**What is needed:** The word "diffraction" occurs in some lines of the data. Return each such line.

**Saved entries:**
= Beginning of Section =

Simulation summary

| Compound | Symmetry | System | expt. | Method | Mean atomic volume [Å3/atom] |
|---|---|---|---|---|---|
| monoclinic CrCu2MnO4 | C2/c | - | - | PBE+U | 12 |
| rutile-type O2Zr | - | - | O2Zr (P21/c): volume 11.88 Å³/atom (diffraction) | DFT-PBE | 13 |
| SiGe | C2/m | - | - | GFN1-xTB (tight binding) | 23 |
| Ge4SSeTe2 | Pm | -2.4% biaxial strain in the (001) plane | - | r2SCAN+rVV10 | 25 |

{"formula": "monoclinic yttrium silicide Y₄Si₇", "sg": "C2/m, #12", "xc": "DFT-r2SCAN", "mean atomic volume [A^3/atom]": 20.1}
{"formula": "rhombohedral sodium thallium calcium iodide Na₃Tl₃CaI₈", "sg": "R-3m, #166", "xc": "r2SCAN+rVV10", "mean atomic volume [A^3/atom]": 39.2}
{"formula": "triclinic cesium cobalt bromide Cs₆Co₃Br₁₄", "sg": "P1, #1", "xc": "r2SCAN+U+rVV10", "mean atomic volume [A^3/atom]": 37.9}
{"formula": "rhombohedral ZnCr₂GeO₆", "sg": "R3, #146", "xc": "r2SCAN+U", "mean atomic volume [A^3/atom]": 9.8}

Simulation summary

Calculations on monoclinic ZrNiBe$_2$ (P2$_1$/m, no. 11) (spin-unpolarized) with DFT-r2SCAN yield a volume per atom of 12.4 Å³ per atom.
Calculations on hexagonal Li$_3$Mg$_2$Ga (P6$_3$/mmc, no. 194) with DFT-PBE yield a volume per atom of 18.3 Å³ per atom.
With r2SCAN+rVV10, we obtain for tetragonal Cs$_2$KBiCl$_6$ (P4$_2$/m, no. 84) a volume per atom of 31.7 Å³ per atom.
Calculations on Sr2Ti3O8 (C2/m) with DFT-r2SCAN yield a volume per atom of 13.3 Å³ per atom.
Calculations on rhombohedral Lu$_2$MgSnO$_6$ (R3, no. 146) with r2SCANh yield a volume per atom of 12.2 Å³ per atom.
With DFT-r2SCAN, we obtain for tetragonal CaLiClF2 (P4/nmm) a volume per atom of 15.7 Å³ per atom.
Calculations on orthorhombic Cs$_2$MnO$_3$ (Cmcm, no. 63) with r2SCAN+U yield a volume per atom of 22.5 Å³ per atom.
With DFT-r2SCAN, we obtain for LuTiGe (P4/nmm) a volume per atom of 19.9 Å³ per atom.
Measurements on SiSe2 (Ibam) find a volume of 28.25 Å³/atom (diffraction). With DFT-r2SCAN, we obtain for SiSe2 (Ibam) a volume per atom of 30.6 Å³ per atom.
Experimentally, TiNi3 (P63/mmc) has a volume of 11.67 Å³/atom (diffraction). With DFT-r2SCAN, we obtain for TiNi3 (I4/mmm) a volume per atom of 11.5 Å³ per atom.
As measured, KBiS2 (R-3m) has a volume of 27.18 Å³/atom (293 K, diffraction). With DFT-r2SCAN, we obtain for α-NaFeO2-type KBiS$_2$ a volume per atom of 27.3 Å³ per atom.
With DFT-r2SCAN, we obtain for Cu3PtO4 (P2/c) a volume per atom of 11.3 Å³ per atom.
Calculations on tetragonal Ba$_2$MnI$_2$F$_4$ (I4/mmm, no. 139) with r2SCAN+rVV10 yield a volume per atom of 25.3 Å³ per atom.
Calculations on BeAlAsTe (P3m1) with r2SCAN+rVV10 yield a volume per atom of 22.7 Å³ per atom.
With r2SCAN+rVV10, we obtain for trigonal Co$_5$Se$_4$I$_2$ (P-3m1, no. 164) a volume per atom of 19.0 Å³ per atom.
In the lab, CeOsSi (P4/nmm) shows a volume of 20.02 Å³/atom (diffraction). Calculations on tetragonal CeOsSi (P4/nmm, no. 129) with DFT-r2SCAN yield a volume per atom of 20.4 Å³ per atom.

= End of Section =

**Written response:**
| rutile-type O2Zr | - | - | O2Zr (P21/c): volume 11.88 Å³/atom (diffraction) | DFT-PBE | 13 |
Measurements on SiSe2 (Ibam) find a volume of 28.25 Å³/atom (diffraction). With DFT-r2SCAN, we obtain for SiSe2 (Ibam) a volume per atom of 30.6 Å³ per atom.
Experimentally, TiNi3 (P63/mmc) has a volume of 11.67 Å³/atom (diffraction). With DFT-r2SCAN, we obtain for TiNi3 (I4/mmm) a volume per atom of 11.5 Å³ per atom.
As measured, KBiS2 (R-3m) has a volume of 27.18 Å³/atom (293 K, diffraction). With DFT-r2SCAN, we obtain for α-NaFeO2-type KBiS$_2$ a volume per atom of 27.3 Å³ per atom.
In the lab, CeOsSi (P4/nmm) shows a volume of 20.02 Å³/atom (diffraction). Calculations on tetragonal CeOsSi (P4/nmm, no. 129) with DFT-r2SCAN yield a volume per atom of 20.4 Å³ per atom.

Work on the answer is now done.